After an unremarkable first half, the Irish lagged into the locker room trailing 10-3. The once-solid defense looked limp. The highly praised running game had accumulated a total of 29 yards. Tommy Rees couldn’t connect with TJ Jones — or any other receiver, for that matter.
It took the gutsy 1-yard score from McDaniel and two fourth-quarter touchdown connections between Rees and DaVaris Daniels to electrify Notre Dame and to give the Irish its first iota of breathing room.
A pick-six by cornerback Bennett Jackson helped Notre Dame to 21 unanswered points, but Purdue scored shortly after to cut the Irish lead back down to seven. Amir Carlisle fumbled on the following series, but the Irish defense forced a three-and-out to prevent a Boilermaker comeback.
In the end, Notre Dame bent to the point of snapping, but it never broke.
New team, old standards.
“I always thought of us as blue-collar worksmen,” linebacker Jarrett Grace said of Notre Dame. “We’re not going to be that flashy, but we’re going to keep grinding.”
Rees finished 20 of 33 for 309 yards and two touchdowns. He was especially effective in the second half, throwing 12 of 16 for 215 yards and both scores. McDaniel led running backs with 16 carries for 56 yards. The majority of those carries came on the final, clock-chewing drive of the game, when McDaniel carried the ball 10 times to burn the remaining 7:22 away.
Defensively, Purdue quarterback Rob Henry and tailback Akeem Hunt had Notre Dame on its heels with screen passes and scrambles. The Irish were staunch when it counted, though, and only gave up 38 rushing yards to a Purdue team hoping to exploit Hunt’s speed.
Certainly, it wasn’t pretty. Certainly, Notre Dame has the talent to be better than a one-score win over Purdue.
But like so many times last year, the Irish found a way to win a game that wasn’t going in their favor.
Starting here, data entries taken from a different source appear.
DFT results

Q: What does rev-vdW-DF2 give for WTiSe4 [P-6m2]?
A: The mass density is 7.151 g cm⁻³, the average nearest-neighbour interatomic distance is 2.555 Å, the unit-cell edge length a is 3.380 Å, the unit-cell parameter c is 12.86 Å and the average distance from the Ti site to its 6 nearest neighbors is 2.550 Å.

In experiments on GeSe (Pnma), the formation enthalpy is -50.3 kJ/mol (298.15 K, fluorine combustion calorimetry).
Q: What does rev-vdW-DF2 give for rhombohedral GeSe?
A: The formation energy is -0.27 eV/atom.

Task: estimate the GW (G0W0 from PBEsol) result for ordered Ga0.5Al0.5P0.75As0.25 [No. 38] (+2.4% [010] uniaxial strain).
Answer: calculated lowest direct band-gap energy E_dir 2.003 eV

Task: estimate the DFT (LDA) result for BiCsF4 [No. 166].
Answer: V/N 18.5 Å3/atom

Q: What does optB88-vdW give for β-HfNI?
A: The direction-averaged hole mass mh (harmonic mean) is 0.574 m_e.

Q: What does DFT (PBEsol) give for Pt10LaNa [No. 191]?
A: The calculated band gap is 0.00 eV.

Q: What does PET-OMat-S+D3(BJ) (machine-learned potential) give for Nb2ZnCdS7 [No. 5] (+0.75% isotropic strain within the (001) plane)?
A: The V/N is 23.7 Å3/atom.

Task: estimate the HSE06@PBE result for ordered In0.5Ga0.5S0.5Se0.5 [No. 160] (-1.6% isotropic strain within the (0001) plane).
Answer: calculated lowest direct band-gap energy E_dir 1.764 eV

Task: estimate the rSCAN result for TaNb2TiC4 [No. 10].
Answer: density of states within about 0.2 eV of the Fermi energy 0.337 states/eV per atom

Task: estimate the DFT (PBE) result for Li6F5Br [P2/m] (at 4 GPa) (remark: doubtful).
Answer: direction-averaged hole mass mh (harmonic mean) 0.557 m_e

Q: What does SevenNet-l3i5 (machine-learned potential) give for stannite-type SnFeCu2Se4 (+1.5% isotropic strain within the (001) plane)?
A: The V/N is 23.7 Å3/atom.

Task: estimate the PET-MAD-S 1.6 (machine-learned potential) result for WNbTa2O8 [No. 10].
Answer: V/N 11.6 Å3/atom

Task: estimate the DFT (PBEsol) result for ordered Ba0.75Sr0.25Te [No. 221] (-1% [110] uniaxial strain).
Answer: calculated lowest direct band-gap energy E_dir 1.443 eV

Q: What does PET-OMat-S (machine-learned potential) give for Ir2NbZr [No. 38]?
A: The bulk modulus B is 209 GPa.

Measurements on SnCuMg (F-43m) find a volume of 20.09 Å³/atom (diffraction).
Task: estimate the SCAN result for half-Heusler SnCuMg.
Answer: V/N 19.3 Å3/atom

Task: estimate the DFT (PBE) result for ordered Ga0.25In0.75As [No. 160].
Answer: V/N 28.1 Å3/atom

Q: What does DFT (PBEsol) give for Nb3W [No. 123] (+1.6% isotropic strain within the (100) plane)?
A: The density of states within about 0.2 eV of the Fermi energy is 1.055 states/eV per atom, the strain energy is 4.735 meV atom⁻¹ and the avg. in-plane stress (+ = tension) is 2.868 GPa.

Q: What does optB88-vdW give for NbSi [No. 65]?
A: The lowest ω_opt(Γ) (< 0 if imaginary) is -90.18 cm^-1.

Task: estimate the DFT (PBEsol) result for AlYSc2O6 [No. 187].
Answer: electron band mass 0.62 m_e

Task: estimate the DFT (PBE) result for SnTiPb2O6 [No. 25] (+1.5% isotropic strain within the (010) plane).
Answer: direction-averaged hole mass mh (harmonic mean) 0.615 m_e, strain energy 2.582 meV atom⁻¹ and avg. in-plane stress (+ = tension) 2.171 GPa

Task: estimate the DFT (PBE) result for NbTl3Se4 [No. 217] (at the lattice parameters of Tl3VSe4).
Answer: electron band mass 1.20 m_e

Task: estimate the DFT (r2SCAN) result for Li2NiAs2O7 [Imma].
Answer: highest spin moment of any atom 1.680 Bohr magnetons

Task: estimate the DFT (PBE) result for Sc3BTl [Pm-3m].
Answer: calculated band gap 0.00 eV

Q: What does DFT (PBE) give for TaLuO4 [No. 14]?
A: The average distance from the Lu site to its 7 nearest neighbors is 2.347 Å.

DFT results

WB4 (Immm) / GGA-PBEsol / electronic density of states near the Fermi level (within about 0.4 eV): 0.095 states/eV per atom / VRH shear modulus G: 258.2 GPa / Hill Young's modulus E<sub>H</sub>: 603.1 GPa / highest Gamma-point phonon wavenumber of the calculated cell: 894.6 cm⁻¹ / Poisson's ratio (Voigt–Reuss–Hill average): 0.168 / polycrystalline longitudinal sound velocity: 8.514 km/s
AsB<sub>4</sub>NP<sub>2</sub> (Cm) / MN15-L / electronic density of states near the Fermi level (within about 0.4 eV): 0.043 states/eV per atom
GaInSc<sub>6</sub> (P4/mmm), tantalum at the scandium position (next to 4 In and 8 Sc), on 1 of 24 sublattice sites / HSE / electronic density of states near the Fermi level (within about 0.4 eV): 1.056 states/eV per atom
cubic NiO<sub>3</sub>Sr, cobalt at the nickel position, on 1 of 8 sublattice sites / r²SCAN (remark: doubtful) / electronic density of states near the Fermi level (within about 0.4 eV): 0.751 states/eV per atom / near-E<sub>F</sub> spin polarization: 9.76 % / total spin magnetic moment of the cell: 5.418 μ_B / largest atomic spin magnetic moment: 2.695 μ_B
Ti2IrSi2 (P4/mbm) / HSE / electronic density of states near the Fermi level (within about 0.4 eV): 0.296 states/eV per atom
Ca<sub>2</sub>Pt<sub>6</sub>Si<sub>3</sub> (P31m), neutral silicon-on-platinum antisite (10-fold site), 33 atoms per supercell / r²SCAN+SOC / electronic density of states near the Fermi level (within about 0.4 eV): 0.400 states/eV per atom
AlCoRu (F-43m), neutral ruthenium monovacancy, 24 atoms per supercell / HSE / electronic density of states near the Fermi level (within about 0.4 eV): 0.372 states/eV per atom / near-E<sub>F</sub> spin polarization: -2.03 % / total spin magnetic moment of the cell: 21.54 μ_B / largest atomic spin magnetic moment: 2.279 μ_B
MoO<sub>5</sub>V (P4/n), sodium at the molybdenum position, on 1 of 4 sublattice sites / OFR2 / electronic density of states near the Fermi level (within about 0.4 eV): 0.367 states/eV per atom / total spin magnetic moment of the cell: 0.000 μ_B / largest atomic spin magnetic moment: 0.000 μ_B
Ag<sub>5</sub>Pt<sub>3</sub> (R-3m), copper at the silver position (site 1 of 3), on 1 of 20 sublattice sites / HSE / electronic density of states near the Fermi level (within about 0.4 eV): 0.299 states/eV per atom
C<sub>2</sub>HfTa (R-3m), neutral hydrogen interstitial, 28 atoms per supercell / DFT-LDA / electronic density of states near the Fermi level (within about 0.4 eV): 0.270 states/eV per atom
TaMo7Ga4C4 (C2/m), close pair / r²SCAN+SOC / electronic density of states near the Fermi level (within about 0.4 eV): 0.545 states/eV per atom
GeOsSc (P-62m) / r²SCAN+SOC / electronic density of states near the Fermi level (within about 0.4 eV): 0.255 states/eV per atom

r2SCAN gives Sc4ZrRh in C2/m an elastic constant C11 of 122 GPa, an elastic constant C12 of 53.5 GPa, an elastic constant C13 of 40.7 GPa, an elastic constant C22 of 147 GPa, an elastic constant C23 of 51.3 GPa and an elastic constant C33 of 123 GPa.
r²SCAN+rVV10 predicts that C18H42O2OsP2 in P-1 has an elastic constant C24 of 0.3 GPa, an elastic constant C25 of 0.5 GPa, an elastic constant C26 of -2.1 GPa, an elastic constant C34 of 5.6 GPa, an elastic constant C35 of -1.3 GPa and an elastic constant C36 of -0.1 GPa.
r2SCAN predicts that hexagonal vanadium gallium carbide (V3GaC2) in #194 has an elastic constant C11 of 417 GPa, an elastic constant C12 of 97.8 GPa, an elastic constant C13 of 134 GPa, an elastic constant C33 of 374 GPa and an elastic constant C44 of 161 GPa.
r²SCAN+rVV10 predicts that monoclinic barium lanthanum manganese telluride (BaLaMnTe4) in #11 has an elastic constant C11 of 62.6 GPa, an elastic constant C12 of 20.0 GPa, an elastic constant C13 of 22.2 GPa, an elastic constant C22 of 76.3 GPa, an elastic constant C23 of 19.7 GPa and an elastic constant C33 of 58.7 GPa.
r2SCAN predicts that LiRhGeO4 in Imma has an elastic constant C44 of 103 GPa, an elastic constant C55 of 108 GPa and an elastic constant C66 of 60.4 GPa.
r2SCAN gives TaCo2Al5 in I4/mmm an elastic constant C11 of 313 GPa, an elastic constant C12 of 85.8 GPa, an elastic constant C13 of 97.5 GPa, an elastic constant C33 of 269 GPa, an elastic constant C44 of 124 GPa and an elastic constant C66 of 139 GPa.
r2SCAN gives triclinic CaZrGeO5 in #2 an elastic constant C44 of 68.0 GPa, an elastic constant C55 of 63.9 GPa, an elastic constant C66 of 62.7 GPa, an elastic constant C14 of -2.6 GPa, an elastic constant C15 of 29.6 GPa and an elastic constant C16 of -34.6 GPa.
r2SCAN predicts that monoclinic neodymium pyrosilicate in #14 has an elastic constant C44 of 52.8 GPa, an elastic constant C55 of 41.5 GPa, an elastic constant C66 of 31.0 GPa, an elastic constant C15 of 10.5 GPa, an elastic constant C25 of 15.9 GPa and an elastic constant C35 of 27.4 GPa.
r2SCAN gives rhombohedral Hf2CN in #166 an elastic constant C11 of 530 GPa, an elastic constant C12 of 126 GPa, an elastic constant C13 of 140 GPa, an elastic constant C33 of 502 GPa, an elastic constant C44 of 205 GPa and an elastic constant C14 of 12.5 GPa.
r2SCAN gives monoclinic Ho-Ir compound Ho5Ir2 in #15 an elastic constant C11 of 102 GPa, an elastic constant C12 of 58.0 GPa, an elastic constant C13 of 58.6 GPa, an elastic constant C22 of 105 GPa, an elastic constant C23 of 65.2 GPa and an elastic constant C33 of 112 GPa.
r2SCAN predicts that tetragonal Pt-Au compound PtAu4 in #87 has an elastic constant C16 of -12.1 GPa.
r2SCAN predicts that cubic calcium iridium germanide (Ca3Ir4Ge13) in #223 has an elastic constant C11 of 207 GPa, an elastic constant C12 of 58.6 GPa and an elastic constant C44 of 54.1 GPa.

[r2SCAN meta-GGA] PbLa2S4 (lead lanthanum sulfide) in I-42d: V/N = 24.5 A^3/atom
[r2SCAN meta-GGA] LuRh2B2 (lutetium rhodium boride) in I4/mmm, (1 1 6) surface plane: WF = 3.88 eV
[r2SCAN+rVV10] Ni2AlSe4 (nickel aluminum selenide) in R-3m: site magnetic moment (max.) = 1.26 μB, magnetization = 0.00 T
[r2SCAN meta-GGA] ZnBe2Te3 in Cc: formation energy from the elements = -0.49 eV per atom
[r2SCAN+rVV10] ordered ZnSn0.5Si0.5N2(2 1 0) in Pna2_1: surface energy σ = 1.93 J m-2
[r2SCAN+rVV10] 2H-YCuO2(11-20) in P6_3/mmc, against: GaAs: ionization potential (semilocal DFT) = 4.21 eV, electron affinity at the semilocal level = 1.27 eV
[r2SCAN meta-GGA] Zr-Ti-Al compound Zr2Ti19Al39 in Pmmm: site magnetic moment (max.) = 0.51 μB, spin polarization ratio at the Fermi energy (absolute value) = 2 %
[r2SCAN meta-GGA] NbGa2 in Pnma: net magnetization = 0.00 μB per atom
[rev-vdW-DF2] Tl2BaO2 (thallium barium oxide) in R-3m: net magnetization = 0.00 μB per atom
[vdW-DF3-opt2] CuAlP2Se6 in R3: formation energy from the elements = -0.28 eV per atom
[r2SCAN+rVV10] Ga2SiSe5 in C222_1: net magnetization = 0.00 μB per atom
[HSE06 with spin-orbit coupling where it matters, over all directions] BaMg3Al2Ge2O10Cl2 in C2, carriers: electrons: conduction-band effective mass = 0.40 m_e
First-principles data

Q: What does r²SCAN give for Mo<sub>2</sub>LaSi<sub>2</sub>C (P4/mmm)?
A: The electrical resistivity at 300 K is 51 μΩ cm.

“We’re going to fight till the end,” McDaniel said. “It’s something awesome to see, when you can pound a game out like that, fourth quarter, tough atmosphere. To come out and start making plays and to finish it off like that, it’s amazing. That really speaks to our identity as a football team.”
That identity is still taking shape. It’s still mucked up in a running game with no clear front man, a linebacker corps sorely missing Te’o’s leadership and talents, and a secondary that has shown flashes of last year’s brilliance but has otherwise been inexplicably vanilla.
“We’ve been really trying to get our hands around this thing,” Kelly said of the team’s identity. “We know we got good players and good personnel. We’re trying to figure out the parts and the pieces and where they go.”